We love our high complications and luxury masterpieces as much as the next watch nerd. But our bias is for timepieces that can “do things,” watches that are each an essential piece of kit. Sure, it’s an instrument for telling time, but it can also be used to time a dive or a racing lap, take a pulse, or calculate remaining fuel or crosswind speed or the distance of thunder or artillery.
How, you ask? The answer has little to do with the watch’s movement. It’s all about the bezel, that outer ring of metal (or perhaps, nowadays, ceramic) surrounding your watch’s crystal. The ones we’re talking about have numbers or other markings; they may rotate in one direction or both, or not at all; they may feature some other combination of all that. How each type of bezel works is not complicated per se, but it is deserving of a quick guide.

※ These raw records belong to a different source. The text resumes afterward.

{"formula": "YHfPt₄Ga₂", "sg": "P-6m2", "xc": "r2SCAN", "ρab (phonon-limited, 300 K) [μΩ cm]": 16.92, "c-axis resistivity due to electron-phonon scattering at 300 K [μΩ cm]": 64.59, "dimensionless electron–phonon coupling λel-ph": 0.367, "mean free path le of conduction electrons at 300 K [nm]": 7.669}
{"formula": "CaZnGeH", "sg": "P4/nmm", "case": "same cell size and shape as CaNiGeH", "xc": "r2SCAN", "ρab (phonon-limited, 300 K) [μΩ cm]": 13.22, "c-axis resistivity due to electron-phonon scattering at 300 K [μΩ cm]": 37.56, "dimensionless electron–phonon coupling λel-ph": 0.404, "mean free path le of conduction electrons at 300 K [nm]": 10.00}
{"formula": "TiW₂Nb₃C₃", "sg": "R3", "xc": "r2SCAN", "ρab (phonon-limited, 300 K) [μΩ cm]": 26.96, "c-axis resistivity due to electron-phonon scattering at 300 K [μΩ cm]": 23.25, "dimensionless electron–phonon coupling λel-ph": 0.354, "mean free path le of conduction electrons at 300 K [nm]": 7.022}
{"formula": "La₂NCl", "sg": "R-3m", "case": "same cell size and shape as La₂CCl", "xc": "r2SCAN", "remark": "doubtful", "ρab (phonon-limited, 300 K) [μΩ cm]": 56.41, "c-axis resistivity due to electron-phonon scattering at 300 K [μΩ cm]": 851.8, "dimensionless electron–phonon coupling λel-ph": 0.339, "mean free path le of conduction electrons at 300 K [nm]": 5.805}
{"formula": "Ti4InC2P", "sg": "P-6m2", "xc": "r2SCAN", "ρab (phonon-limited, 300 K) [μΩ cm]": 17.43, "c-axis resistivity due to electron-phonon scattering at 300 K [μΩ cm]": 57.29, "dimensionless electron–phonon coupling λel-ph": 0.321, "mean free path le of conduction electrons at 300 K [nm]": 7.042}
{"formula": "YPdZnGe₂", "sg": "I-4m2", "case": "same cell size and shape as YPdZnSi₂", "xc": "r2SCAN", "ρab (phonon-limited, 300 K) [μΩ cm]": 14.57, "c-axis resistivity due to electron-phonon scattering at 300 K [μΩ cm]": 17.71, "dimensionless electron–phonon coupling λel-ph": 0.268, "mean free path le of conduction electrons at 300 K [nm]": 14.17}
{"formula": "ZrTi₃C₄", "sg": "I4/mmm", "xc": "PBEsol", "ρab (phonon-limited, 300 K) [μΩ cm]": 17.92, "c-axis resistivity due to electron-phonon scattering at 300 K [μΩ cm]": 15.65, "dimensionless electron–phonon coupling λel-ph": 0.208, "mean free path le of conduction electrons at 300 K [nm]": 17.59}
{"formula": "TiTa2W3N6", "sg": "P3m1", "xc": "PBEsol", "remark": "doubtful", "ρab (phonon-limited, 300 K) [μΩ cm]": 143.6, "c-axis resistivity due to electron-phonon scattering at 300 K [μΩ cm]": 1220, "dimensionless electron–phonon coupling λel-ph": 2.176, "mean free path le of conduction electrons at 300 K [nm]": 1.102}
{"formula": "NiCu₅", "sg": "P-6m2", "xc": "r2SCAN", "ρab (phonon-limited, 300 K) [μΩ cm]": 2.633, "c-axis resistivity due to electron-phonon scattering at 300 K [μΩ cm]": 3.861, "dimensionless electron–phonon coupling λel-ph": 0.135, "mean free path le of conduction electrons at 300 K [nm]": 27.93}
{"formula": "Ag3Cu", "sg": "I4/mmm", "xc": "r2SCAN", "ρab (phonon-limited, 300 K) [μΩ cm]": 2.286, "c-axis resistivity due to electron-phonon scattering at 300 K [μΩ cm]": 2.206, "dimensionless electron–phonon coupling λel-ph": 0.166, "mean free path le of conduction electrons at 300 K [nm]": 38.11}
{"formula": "MoCu3", "sg": "P4/mmm", "case": "on the lattice of TaCu3", "xc": "PBEsol", "ρab (phonon-limited, 300 K) [μΩ cm]": 13.89, "dimensionless electron–phonon coupling λel-ph": 0.550, "mean free path le of conduction electrons at 300 K [nm]": 6.208}
{"formula": "TiCu₂Al", "sg": "P6₃/mmc", "xc": "r2SCAN", "ρab (phonon-limited, 300 K) [μΩ cm]": 32.51, "c-axis resistivity due to electron-phonon scattering at 300 K [μΩ cm]": 27.57, "dimensionless electron–phonon coupling λel-ph": 0.269, "mean free path le of conduction electrons at 300 K [nm]": 6.908}
{"formula": "MoNi₂Al", "sg": "P6₃/mmc", "xc": "PBEsol", "remark": "doubtful", "ρab (phonon-limited, 300 K) [μΩ cm]": 155.9, "c-axis resistivity due to electron-phonon scattering at 300 K [μΩ cm]": 93.35, "dimensionless electron–phonon coupling λel-ph": 0.480, "mean free path le of conduction electrons at 300 K [nm]": 1.456}
{"formula": "ScZrP", "sg": "P4/nmm", "xc": "r2SCAN", "ρab (phonon-limited, 300 K) [μΩ cm]": 40.59, "c-axis resistivity due to electron-phonon scattering at 300 K [μΩ cm]": 129.0, "dimensionless electron–phonon coupling λel-ph": 0.604, "mean free path le of conduction electrons at 300 K [nm]": 2.796}
{"formula": "BaPdAlSi₂", "sg": "I-4m2", "case": "same cell size and shape as CaPdAlSi₂", "xc": "PBEsol", "ρab (phonon-limited, 300 K) [μΩ cm]": 12.14, "c-axis resistivity due to electron-phonon scattering at 300 K [μΩ cm]": 24.37, "dimensionless electron–phonon coupling λel-ph": 0.218, "mean free path le of conduction electrons at 300 K [nm]": 14.91}
{"formula": "PtRh₃", "sg": "P4/mmm", "case": "same cell size and shape as PtAu₃", "xc": "r2SCAN", "ρab (phonon-limited, 300 K) [μΩ cm]": 24.14, "c-axis resistivity due to electron-phonon scattering at 300 K [μΩ cm]": 28.66, "dimensionless electron–phonon coupling λel-ph": 0.946, "mean free path le of conduction electrons at 300 K [nm]": 2.197}
{"formula": "SrYAu₂Zn₂", "sg": "P-3m1", "xc": "r2SCAN", "ρab (phonon-limited, 300 K) [μΩ cm]": 17.42, "c-axis resistivity due to electron-phonon scattering at 300 K [μΩ cm]": 67.95, "dimensionless electron–phonon coupling λel-ph": 0.453, "mean free path le of conduction electrons at 300 K [nm]": 6.191}
{"formula": "LuSc₂N", "sg": "R-3m", "xc": "r2SCAN", "remark": "doubtful", "ρab (phonon-limited, 300 K) [μΩ cm]": 215.7, "c-axis resistivity due to electron-phonon scattering at 300 K [μΩ cm]": 167.8, "dimensionless electron–phonon coupling λel-ph": 2.198, "mean free path le of conduction electrons at 300 K [nm]": 1.079}
{"formula": "PdNiAgIn₂", "sg": "P3m1", "xc": "r2SCAN", "ρab (phonon-limited, 300 K) [μΩ cm]": 9.775, "c-axis resistivity due to electron-phonon scattering at 300 K [μΩ cm]": 15.22, "dimensionless electron–phonon coupling λel-ph": 0.417, "mean free path le of conduction electrons at 300 K [nm]": 9.208}
{"formula": "Mo₄AlGeC₂", "sg": "P-6m2", "xc": "r2SCAN", "ρab (phonon-limited, 300 K) [μΩ cm]": 29.27, "c-axis resistivity due to electron-phonon scattering at 300 K [μΩ cm]": 264.8, "dimensionless electron–phonon coupling λel-ph": 0.933, "mean free path le of conduction electrons at 300 K [nm]": 2.885}
{"formula": "Pt₃Cd₂Cu", "sg": "P-3m1", "xc": "r2SCAN", "ρab (phonon-limited, 300 K) [μΩ cm]": 7.197, "c-axis resistivity due to electron-phonon scattering at 300 K [μΩ cm]": 7.606, "dimensionless electron–phonon coupling λel-ph": 0.269, "mean free path le of conduction electrons at 300 K [nm]": 13.54}
{"formula": "Ir₅LiAl₄", "sg": "P4/mmm", "case": "same cell size and shape as Ir₅ZnAl₄", "xc": "PBEsol", "ρab (phonon-limited, 300 K) [μΩ cm]": 3.638, "c-axis resistivity due to electron-phonon scattering at 300 K [μΩ cm]": 4.202, "dimensionless electron–phonon coupling λel-ph": 0.164, "mean free path le of conduction electrons at 300 K [nm]": 41.24}
{"formula": "K", "sg": "Im-3m", "case": "under biaxial strain of -1% in the (001) plane", "xc": "r2SCAN", "ρab (phonon-limited, 300 K) [μΩ cm]": 3.433, "c-axis resistivity due to electron-phonon scattering at 300 K [μΩ cm]": 3.500, "dimensionless electron–phonon coupling λel-ph": 0.107, "mean free path le of conduction electrons at 300 K [nm]": 66.19, "experiment": "unstrained K (Im-3m): resistivity 6.15 μΩ cm (DC), resistivity 6.8 μΩ cm (293 K), electron–phonon coupling constant 0.11 (point-contact (transport-like) lambda, free-electron model, point-contact spectroscopy)"}
{"formula": "La2GaTe", "sg": "R-3m", "xc": "r2SCAN", "ρab (phonon-limited, 300 K) [μΩ cm]": 111.0, "c-axis resistivity due to electron-phonon scattering at 300 K [μΩ cm]": 242.4, "dimensionless electron–phonon coupling λel-ph": 0.692, "mean free path le of conduction electrons at 300 K [nm]": 2.468}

Count-Up Bezel With a 0-60 Scale

Perhaps the most commonly seen bezel markers are on dive watches. These scales go from zero to 60, indicating minutes in an hour, and are used to keep track of time spent underwater, a critical parameter along with depth and remaining air. The first 15 (sometimes 20) minutes are marked in one-minute increments while the rest of the scale is usually marked in five-minute increments. The increased resolution for the first 15 minutes on the scale allows divers to time decompression stops with relative precision during ascents at the end of a dive. To use a dive bezel, set the zero marker opposite the minute hand; as time passes, you can read off elapsed time on the bezel without having to do any mental calculations.